__Exercise details__
Starting with the line that contains "Fe4Ir2GaSn in P-4m2", copy every remaining line of the data below exactly, the last one included.

__Excerpted records__
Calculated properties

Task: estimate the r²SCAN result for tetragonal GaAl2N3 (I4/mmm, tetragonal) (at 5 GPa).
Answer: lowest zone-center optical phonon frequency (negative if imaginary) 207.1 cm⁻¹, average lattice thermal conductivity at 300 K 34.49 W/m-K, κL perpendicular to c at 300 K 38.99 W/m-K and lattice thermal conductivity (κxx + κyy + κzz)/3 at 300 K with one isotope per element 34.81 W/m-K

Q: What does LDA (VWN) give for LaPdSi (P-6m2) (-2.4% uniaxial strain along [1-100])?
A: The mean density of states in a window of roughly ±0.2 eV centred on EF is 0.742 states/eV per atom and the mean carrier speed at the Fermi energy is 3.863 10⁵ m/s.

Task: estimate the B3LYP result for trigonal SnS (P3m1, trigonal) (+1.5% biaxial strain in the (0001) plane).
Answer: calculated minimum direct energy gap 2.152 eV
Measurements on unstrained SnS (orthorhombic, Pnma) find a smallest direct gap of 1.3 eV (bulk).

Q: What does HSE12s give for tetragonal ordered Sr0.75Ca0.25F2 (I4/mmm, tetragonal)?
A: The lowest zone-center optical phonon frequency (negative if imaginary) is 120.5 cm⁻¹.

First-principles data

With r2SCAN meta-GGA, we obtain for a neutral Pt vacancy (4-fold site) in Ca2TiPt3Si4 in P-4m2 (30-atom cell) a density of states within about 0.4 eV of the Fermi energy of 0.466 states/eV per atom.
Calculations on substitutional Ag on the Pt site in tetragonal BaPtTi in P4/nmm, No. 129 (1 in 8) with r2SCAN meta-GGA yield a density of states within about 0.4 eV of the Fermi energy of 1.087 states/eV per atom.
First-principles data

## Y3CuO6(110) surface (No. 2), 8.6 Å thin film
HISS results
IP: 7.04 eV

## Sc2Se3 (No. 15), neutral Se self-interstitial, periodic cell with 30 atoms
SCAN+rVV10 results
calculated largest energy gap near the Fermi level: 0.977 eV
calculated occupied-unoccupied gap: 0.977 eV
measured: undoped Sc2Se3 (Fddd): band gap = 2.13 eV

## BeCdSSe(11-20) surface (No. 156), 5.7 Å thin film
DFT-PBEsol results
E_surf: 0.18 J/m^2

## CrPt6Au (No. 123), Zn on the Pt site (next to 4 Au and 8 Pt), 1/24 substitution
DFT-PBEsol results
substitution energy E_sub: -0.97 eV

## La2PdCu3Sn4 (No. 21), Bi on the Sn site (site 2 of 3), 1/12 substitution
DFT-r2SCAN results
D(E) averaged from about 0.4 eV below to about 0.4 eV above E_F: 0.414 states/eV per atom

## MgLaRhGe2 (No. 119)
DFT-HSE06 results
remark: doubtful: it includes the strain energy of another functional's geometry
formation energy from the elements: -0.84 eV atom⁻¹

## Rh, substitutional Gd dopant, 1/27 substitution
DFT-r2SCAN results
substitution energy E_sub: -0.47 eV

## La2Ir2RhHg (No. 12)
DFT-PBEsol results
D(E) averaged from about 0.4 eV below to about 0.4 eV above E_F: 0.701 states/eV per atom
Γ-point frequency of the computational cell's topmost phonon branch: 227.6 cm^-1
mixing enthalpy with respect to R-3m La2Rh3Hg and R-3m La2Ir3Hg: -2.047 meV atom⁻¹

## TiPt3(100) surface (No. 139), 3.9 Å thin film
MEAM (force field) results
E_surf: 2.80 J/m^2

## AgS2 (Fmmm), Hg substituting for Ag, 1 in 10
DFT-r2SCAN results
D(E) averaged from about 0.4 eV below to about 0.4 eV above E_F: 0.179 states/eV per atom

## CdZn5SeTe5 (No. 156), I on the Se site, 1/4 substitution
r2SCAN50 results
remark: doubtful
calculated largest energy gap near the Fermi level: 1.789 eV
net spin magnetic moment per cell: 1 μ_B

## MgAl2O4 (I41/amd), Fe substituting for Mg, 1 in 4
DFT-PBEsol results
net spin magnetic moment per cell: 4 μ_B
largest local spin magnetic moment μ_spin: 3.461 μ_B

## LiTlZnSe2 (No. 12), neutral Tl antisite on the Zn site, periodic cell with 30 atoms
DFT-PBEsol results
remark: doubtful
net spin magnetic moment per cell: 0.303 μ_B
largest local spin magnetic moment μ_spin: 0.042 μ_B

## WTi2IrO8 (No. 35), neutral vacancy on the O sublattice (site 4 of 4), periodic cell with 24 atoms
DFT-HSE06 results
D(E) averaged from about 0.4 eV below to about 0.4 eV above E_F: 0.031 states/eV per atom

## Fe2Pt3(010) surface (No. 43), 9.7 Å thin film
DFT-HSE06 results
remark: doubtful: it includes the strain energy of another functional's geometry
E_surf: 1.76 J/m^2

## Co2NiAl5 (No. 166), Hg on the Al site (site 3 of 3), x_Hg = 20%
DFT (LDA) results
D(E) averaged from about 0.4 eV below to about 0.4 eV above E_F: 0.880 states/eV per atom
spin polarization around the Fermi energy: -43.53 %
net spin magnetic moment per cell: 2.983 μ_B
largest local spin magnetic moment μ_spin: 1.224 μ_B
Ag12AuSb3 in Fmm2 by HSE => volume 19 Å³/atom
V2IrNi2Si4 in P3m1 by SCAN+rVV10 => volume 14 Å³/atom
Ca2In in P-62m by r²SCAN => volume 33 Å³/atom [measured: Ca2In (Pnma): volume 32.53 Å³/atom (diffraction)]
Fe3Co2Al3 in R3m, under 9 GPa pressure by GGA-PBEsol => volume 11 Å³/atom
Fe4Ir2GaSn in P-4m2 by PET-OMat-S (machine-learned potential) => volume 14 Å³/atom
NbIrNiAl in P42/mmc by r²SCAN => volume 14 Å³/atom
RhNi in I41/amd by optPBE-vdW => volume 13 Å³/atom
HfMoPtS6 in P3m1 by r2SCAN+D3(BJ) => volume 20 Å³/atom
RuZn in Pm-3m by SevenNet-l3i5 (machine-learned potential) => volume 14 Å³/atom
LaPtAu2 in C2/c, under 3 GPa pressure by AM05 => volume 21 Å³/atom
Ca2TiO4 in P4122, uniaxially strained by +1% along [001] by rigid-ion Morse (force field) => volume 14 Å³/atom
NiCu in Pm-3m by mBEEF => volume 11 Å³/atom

__Output for this exercise__
Fe4Ir2GaSn in P-4m2 by PET-OMat-S (machine-learned potential) => volume 14 Å³/atom
NbIrNiAl in P42/mmc by r²SCAN => volume 14 Å³/atom
RhNi in I41/amd by optPBE-vdW => volume 13 Å³/atom
HfMoPtS6 in P3m1 by r2SCAN+D3(BJ) => volume 20 Å³/atom
RuZn in Pm-3m by SevenNet-l3i5 (machine-learned potential) => volume 14 Å³/atom
LaPtAu2 in C2/c, under 3 GPa pressure by AM05 => volume 21 Å³/atom
Ca2TiO4 in P4122, uniaxially strained by +1% along [001] by rigid-ion Morse (force field) => volume 14 Å³/atom
NiCu in Pm-3m by mBEEF => volume 11 Å³/atom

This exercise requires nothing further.